Some people carried elderly parents who were unable to walk on their own. But as the younger people became too weak to continue, they set their parents down, leaving them almost certainly to die.

There were stories, passed among the captives as they walked shoulder-to-shoulder, of women being raped. Because of that, the three women focused on staying together. Periodically they’d hear or see someone in the crowd randomly being shot. At one point the women passed a body they recognized as a friend’s driver.

Seventeen-year-old Crannough (pronounced Crane-nuf) Jones wondered what had become of her father as she, her mother, Patricia, and 16-year-old sister, Carmen, forged on. They had left him back in Monrovia at their beachfront house, with its four bedrooms and its black marble floors and its terraces, where you could nap in a hammock as the ocean breezes caressed you to sleep.

Six months earlier, in December 1989, rebel warlord Charles Taylor had begun his campaign of terror in the West African nation, and that May his troops had arrived in the capital city. In the month since, the Joneses had been living in an interdenominational compound. But Roland Jones, who worked at the Ministry of Finance, had wanted to return home for food and valuables in case they needed to flee.

The women were waiting for him outside the house when a band of rebels arrived, wearing wigs and women’s clothing and acting “crazy,” Crannough recalls more than 20 years later. The effect should have been comical; it was terrifying instead.

“Leave immediately or we will kill you,” they said.

When the women stayed rooted there, paralyzed with fear, the men began firing Berettas at their feet. The three had been walking ever since, herded along with thousands of other refugees that June day in 1990.

“We kept looking back in hopes that we would find my dad among the mass of people,” Crannough says.

She felt herself trembling with shock. As unsettling as the guns and the bodies and the uncertainty was the sight of her mother—a woman always impeccably dressed who worked for the Ministry of Land Mines and Energy and was best friends with the highest government officials—slogging through the mud, helpless and bedraggled.

About the time that Crannough Jones was on a forced march into the mountains, Debbie and Jim Senker were newlyweds preparing to start a life together in Washington, D.C.

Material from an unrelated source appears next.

| crystal | space group | system | method | ionization potential [eV] |
|---|---|---|---|---|
| GeRhTe3 | R-3 | nanosheet, 2-layer | DFT (LDA) | 5.09 |
| TiZnBaSe4 | - | thin (100)-oriented layer, thickness ≈ 12 Å, indices referred to the ordered cell | WC | 5.80 |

They’d met four years earlier, when Debbie was 25, Jim was 24, and both were working in advertising in New York City. Theirs was a mixed faith marriage.

“Jim asked me, ‘What are you doing for the holidays?’ ” Debbie remembers, her brown eyes crinkling with amusement, “and I thought he meant Christmas/Thanksgiving [when he really meant the Jewish holidays]. Since I am Lebanese, with my dark hair and eyes, he must have thought I was Jewish.”

Three months before their “huge” (350-guest) wedding, health issues prompted Jim’s father to ask him to take over the family’s furniture rental business in D.C.

So the couple moved, and Debbie went to work in the furniture showroom while looking for a job in advertising. She’d never been far from her large, close-knit Catholic family in Connecticut, and she battled homesickness as she adjusted to the new city.